There was time when average Americans could be counted upon to know correctly whether the country was going up or down, because in those days when America prospered, the American people prospered as well. These days things are different.

Let's look at it in a statistical sense. If you look at it from the middle of the 1930's (the Depression) up until the year 1980, the lower 90 percent of the population of this country, what you might call the American people, that group took home 70 percent of the growth in the country's income. If you look at the same numbers from 1997 up until now, from the height of the great Dot Com bubble up to the present, you will find that this same group, the American people, pocketed none of this country's income growth at all.

Our share of these great good times was zero, folks. The upper ten percent of the population, by which we mean our country's financiers and managers and professionals, consumed the entire thing. To be a young person in America these days is to understand instinctively the downward slope that so many of us are on."

Thomas Frank, Kansas City Missouri, 6 April 2017


"The problem of the last three decades is not the 'vicissitudes of the marketplace,' but rather deliberate actions by the government to redistribute income from the rest of us to the one percent. This pattern of government action shows up in all areas of government policy."

Dean Baker


"When the modern corporation acquires power over markets, power in the community, power over the state and power over belief, it is a political instrument, different in degree but not in kind from the state itself. To hold otherwise — to deny the political character of the modern corporation — is not merely to avoid the reality. It is to disguise the reality. The victims of that disguise are those we instruct in error."

John Kenneth Galbraith

In 2012 I said that such unsustainable social arrangements as we have now are backed by force and fraud. And as the fraud loses its power over time, force must increase, until there is a correction of the system in genuine reform, or an eventual reset.

What shall we blame for the manner in which our economic system has gone wrong? Or will any with a public podium even admit it has gone wrong? After all, what is truth?

Is it a problem of 'fakes news sites' running contrary opinions to the established narrative?

Is it the failure of working people to rise to the occasion and elevate the 'lesser of two evils' to power so that she might further enrich herself and her supporters, whose disappointment and outrage at a missed payday knows no bounds?

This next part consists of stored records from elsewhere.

Simulation summary

hexagonal boron nitride [P-6m2] was studied in LDA (VWN) (remark: doubtful), where its orientationally averaged effective hole mass (harmonic average) equals 0.911 m_e.

rock-salt sodium bromide [Fm-3m] (at a pressure of 3 GPa) was studied in PBE, where its orientationally averaged effective hole mass (harmonic average) equals 0.889 m_e.

Within PBE, tetragonal yttrium tantalate [P-4m2] (remark: doubtful) is found to have an orientationally averaged effective hole mass (harmonic average) of 1.426 m_e.

Mg3ZrSn2O9 [P-3m1] was studied in r²SCAN, where its orientationally averaged effective hole mass (harmonic average) equals 1.697 m_e.

monoclinic magnesium zinc cadmium oxide (MgZn3Cd2O6) [Cm] was studied in PBE, where its orientationally averaged effective hole mass (harmonic average) equals 0.443 m_e.

Within PBE+D3(BJ), monoclinic W3MoS4Se4 [Pm] (+0.75% [010] uniaxial strain) is found to have an orientationally averaged effective hole mass (harmonic average) of 0.760 m_e, a strain energy E_s of 0.627 meV per atom and a uniaxial stress (tension positive) of 1.526 GPa.

Within r²SCAN, monoclinic magnesium zinc oxide (Mg3Zn5O8) [Pm] (+1% [001] uniaxial strain) is found to have an orientationally averaged effective hole mass (harmonic average) of 0.952 m_e, a strain energy E_s of 0.476 meV per atom and a uniaxial stress (tension positive) of 1.235 GPa.

Within PBEsol, orthorhombic cesium strontium bromide [Pnma] is found to have an orientationally averaged effective hole mass (harmonic average) of 1.192 m_e.

3R-tungsten disulfide (-1% [0001] uniaxial strain) was studied in GFN1-xTB (tight binding), where its orientationally averaged effective hole mass (harmonic average) equals 0.561 m_e, its strain energy E_s equals 0.408 meV per atom and its uniaxial stress (tension positive) equals -0.807 GPa. Experiment gives WS2 (single layer, P63/mmc) a hole mass of 0.4 m_e (monolayer, film, 110 K, ARPES).

Within PBE, zinc-blende silicon carbide (+1.5% biaxial strain parallel to (001)) is found to have an orientationally averaged effective hole mass (harmonic average) of 0.513 m_e. In experiments on unstrained SiC (3C, F-43m), the hole mass is 0.45 m_e.

PbHf2SiO8 [P2] was studied in LDA (remark: doubtful), where its orientationally averaged effective hole mass (harmonic average) equals 1.814 m_e.

rhombohedral Al2AsSb [R3m] was studied in r²SCAN, where its orientationally averaged effective hole mass (harmonic average) equals 0.222 m_e.

Within GLLB-SC, a sheet of Bi2ScSbSe2Te4 is found to have an orientationally averaged effective hole mass (harmonic average) of 0.557 m_e.

hexagonal potassium manganese iodide (KMnI3) [P6_3/mmc] was studied in TPSS, where its orientationally averaged effective hole mass (harmonic average) equals 1.445 m_e and its max. atomic spin moment m_s equals 4.486 μ_B.

trigonal Ge2Ga2O5 [P-3m1] was studied in r²SCAN+rVV10, where its orientationally averaged effective hole mass (harmonic average) equals 1.165 m_e.

Within PBE, W2MoO9 [Cmmm] (remark: doubtful: the gap is so narrow that the bands may be inverted) is found to have an orientationally averaged effective hole mass (harmonic average) of 1.924 m_e.

monoclinic Mo4S5Se3 [Pm] (+1.6% biaxial strain parallel to (001)) was studied in PBE+D3(BJ), where its orientationally averaged effective hole mass (harmonic average) equals 0.712 m_e, its strain energy E_s equals 6.856 meV per atom and its average in-plane stress (σ_xx + σ_yy)/2 (tensile > 0) equals 3.862 GPa.

α-quartz germanium dioxide was studied in PBEsol (remark: doubtful), where its orientationally averaged effective hole mass (harmonic average) equals 4.242 m_e.

Cd2ZnSe3 [I-4m2] (+3% biaxial strain in the (001) plane, other dimensions held) was studied in r²SCAN, where its orientationally averaged effective hole mass (harmonic average) equals 0.249 m_e, its strain energy E_s equals 15.54 meV per atom and its average in-plane stress (σ_xx + σ_yy)/2 (tensile > 0) equals 3.113 GPa.

Within PBE+D3(BJ), monoclinic Mo4SSe7 [Cm] (at a pressure of 2 GPa) is found to have an orientationally averaged effective hole mass (harmonic average) of 0.831 m_e.

Within r²SCAN, monoclinic CuGaSiO4 [Cc] (-0.5% biaxial strain parallel to (001)) (remark: doubtful) is found to have an orientationally averaged effective hole mass (harmonic average) of 5.842 m_e.

Within PBEsol, tetragonal lithium hafnium tungsten oxide (Li2HfWO6) [P4/m] (remark: doubtful) is found to have an orientationally averaged effective hole mass (harmonic average) of 0.539 m_e.

YLuSi2O7 [C2] was studied in PBEsol, where its orientationally averaged effective hole mass (harmonic average) equals 2.574 m_e, its G_VRH equals 62.33 GPa, its aggregate Young's modulus Y (VRH) equals 164.0 GPa, its Voigt-Reuss-Hill Poisson ratio ν_VRH equals 0.316 and its polycrystalline longitudinal sound velocity equals 6.730 km/s.

Within LDA, Sn4AsF4Cl [Cm] (remark: doubtful) is found to have an orientationally averaged effective hole mass (harmonic average) of 0.433 m_e.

Is it the impersonal forces of technology, and trade, and all of the superficially structured but high sounding economic laws that have served to promote almost every abuse of the public good that has been suffered for the past thirty years?

Or perhaps it is time for people of conscience to stop standing idly by while a powerful few are serving themselves the most of our gains, at great cost to others, and to break the silence about where we have gone wrong, and what is needed to be done to correct it.

"And some of us who have already begun to break the silence of the night have found that the calling to speak is often a vocation of agony, but we must speak.  We must speak with all the humility that is appropriate to our limited vision, but we must speak."